Distributed Cache in Hadoop MapReduce

Last Updated : 19 May, 2019

Hadoop’s MapReduce framework provides the facility to cache small to moderate read-only files such as text files, zip files, jar files etc. and broadcast them to all the Datanodes(worker-nodes) where MapReduce job is running. Each Datanode gets a copy of the file(local-copy) which is sent through Distributed Cache. When the job is finished these files are deleted from the DataNodes.

Why to cache a file?

There are some files which are required by MapReduce jobs so rather than reading every time from HDFS (increases seek time thus latency) for let’s say 100 times (if 100 Mappers are running) we just send the copy of the file to all the Datanode once.

Let’s see an example where we count the words from lyrics.txt except the words present in stopWords.txt. You can find these files in here.

Prerequisites:

1. Copy both the files from the local filesystem to HDFS.

bin/hdfs dfs -put ../Desktop/lyrics.txt  /geeksInput

// this file will be cached
bin/hdfs dfs -put ../Desktop/stopWords.txt /cached_Geeks

2. Get the NameNode server address. Since the file has to be accessed via URI(Uniform Resource Identifier) we need this address. It can be found in core-site.xml

Hadoop_Home_dir/etc/hadoop/core-site.xml

In my PC it’s hdfs://localhost:9000 it may vary in your PC.

━━━━━━━━

List every file that the page on Distributed Cache in Hadoop MapReduce names by its file name.

— Data block —

━━━━━━━━

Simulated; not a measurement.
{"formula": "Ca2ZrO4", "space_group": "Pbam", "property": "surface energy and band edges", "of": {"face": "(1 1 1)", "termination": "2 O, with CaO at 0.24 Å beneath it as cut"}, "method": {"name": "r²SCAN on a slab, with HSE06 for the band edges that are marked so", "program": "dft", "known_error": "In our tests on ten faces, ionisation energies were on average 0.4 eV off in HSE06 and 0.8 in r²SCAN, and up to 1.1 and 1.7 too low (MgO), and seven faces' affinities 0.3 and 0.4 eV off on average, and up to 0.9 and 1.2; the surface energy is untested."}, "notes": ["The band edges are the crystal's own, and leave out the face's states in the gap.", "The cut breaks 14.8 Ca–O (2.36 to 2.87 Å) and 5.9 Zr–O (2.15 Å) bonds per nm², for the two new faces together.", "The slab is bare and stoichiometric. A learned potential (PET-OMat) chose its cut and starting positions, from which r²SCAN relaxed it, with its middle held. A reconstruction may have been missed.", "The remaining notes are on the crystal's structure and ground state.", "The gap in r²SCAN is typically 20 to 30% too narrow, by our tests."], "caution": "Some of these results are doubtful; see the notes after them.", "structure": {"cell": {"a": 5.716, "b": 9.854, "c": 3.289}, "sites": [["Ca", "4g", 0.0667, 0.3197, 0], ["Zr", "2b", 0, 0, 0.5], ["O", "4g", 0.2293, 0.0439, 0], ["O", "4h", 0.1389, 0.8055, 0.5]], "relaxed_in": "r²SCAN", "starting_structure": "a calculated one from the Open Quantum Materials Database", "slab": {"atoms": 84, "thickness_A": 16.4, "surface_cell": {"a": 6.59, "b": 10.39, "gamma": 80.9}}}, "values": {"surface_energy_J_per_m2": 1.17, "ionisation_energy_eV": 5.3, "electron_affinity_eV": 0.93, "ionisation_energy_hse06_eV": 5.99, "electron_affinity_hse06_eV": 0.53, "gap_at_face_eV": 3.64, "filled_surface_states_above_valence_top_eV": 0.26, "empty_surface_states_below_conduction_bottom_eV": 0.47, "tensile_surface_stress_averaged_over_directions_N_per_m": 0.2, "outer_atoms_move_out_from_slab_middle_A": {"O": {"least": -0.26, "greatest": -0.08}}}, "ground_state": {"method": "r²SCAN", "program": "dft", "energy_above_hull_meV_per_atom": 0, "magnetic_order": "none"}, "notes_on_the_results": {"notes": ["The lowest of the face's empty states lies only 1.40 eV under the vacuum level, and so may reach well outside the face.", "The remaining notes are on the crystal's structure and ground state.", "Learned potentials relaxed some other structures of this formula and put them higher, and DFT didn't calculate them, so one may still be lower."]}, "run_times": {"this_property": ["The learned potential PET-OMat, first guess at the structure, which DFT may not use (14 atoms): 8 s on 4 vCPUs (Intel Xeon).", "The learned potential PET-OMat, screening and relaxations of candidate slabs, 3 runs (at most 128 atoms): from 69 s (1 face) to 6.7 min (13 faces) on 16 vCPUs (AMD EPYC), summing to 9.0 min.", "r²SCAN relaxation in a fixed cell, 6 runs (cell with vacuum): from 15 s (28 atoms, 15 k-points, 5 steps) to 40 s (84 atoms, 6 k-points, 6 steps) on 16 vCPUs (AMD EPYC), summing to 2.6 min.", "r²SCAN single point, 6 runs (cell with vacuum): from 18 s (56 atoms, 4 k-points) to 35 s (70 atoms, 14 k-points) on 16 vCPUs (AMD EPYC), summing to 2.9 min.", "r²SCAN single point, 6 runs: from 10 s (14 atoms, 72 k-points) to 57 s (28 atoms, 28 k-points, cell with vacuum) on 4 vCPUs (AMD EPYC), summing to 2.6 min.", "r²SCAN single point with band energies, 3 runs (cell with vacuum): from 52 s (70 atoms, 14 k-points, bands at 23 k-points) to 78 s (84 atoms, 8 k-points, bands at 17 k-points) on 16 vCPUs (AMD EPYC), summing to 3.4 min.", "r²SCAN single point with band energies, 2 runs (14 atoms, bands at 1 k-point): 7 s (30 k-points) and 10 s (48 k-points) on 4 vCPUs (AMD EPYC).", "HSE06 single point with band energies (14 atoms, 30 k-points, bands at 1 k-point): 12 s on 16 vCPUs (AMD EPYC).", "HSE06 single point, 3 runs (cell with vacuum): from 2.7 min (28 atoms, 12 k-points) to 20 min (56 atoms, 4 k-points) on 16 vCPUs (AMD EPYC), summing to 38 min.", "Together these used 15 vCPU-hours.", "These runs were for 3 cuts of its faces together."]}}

━━━━━━━━

— Problem solution —
lyrics.txt, stopWords.txt, core-site.xml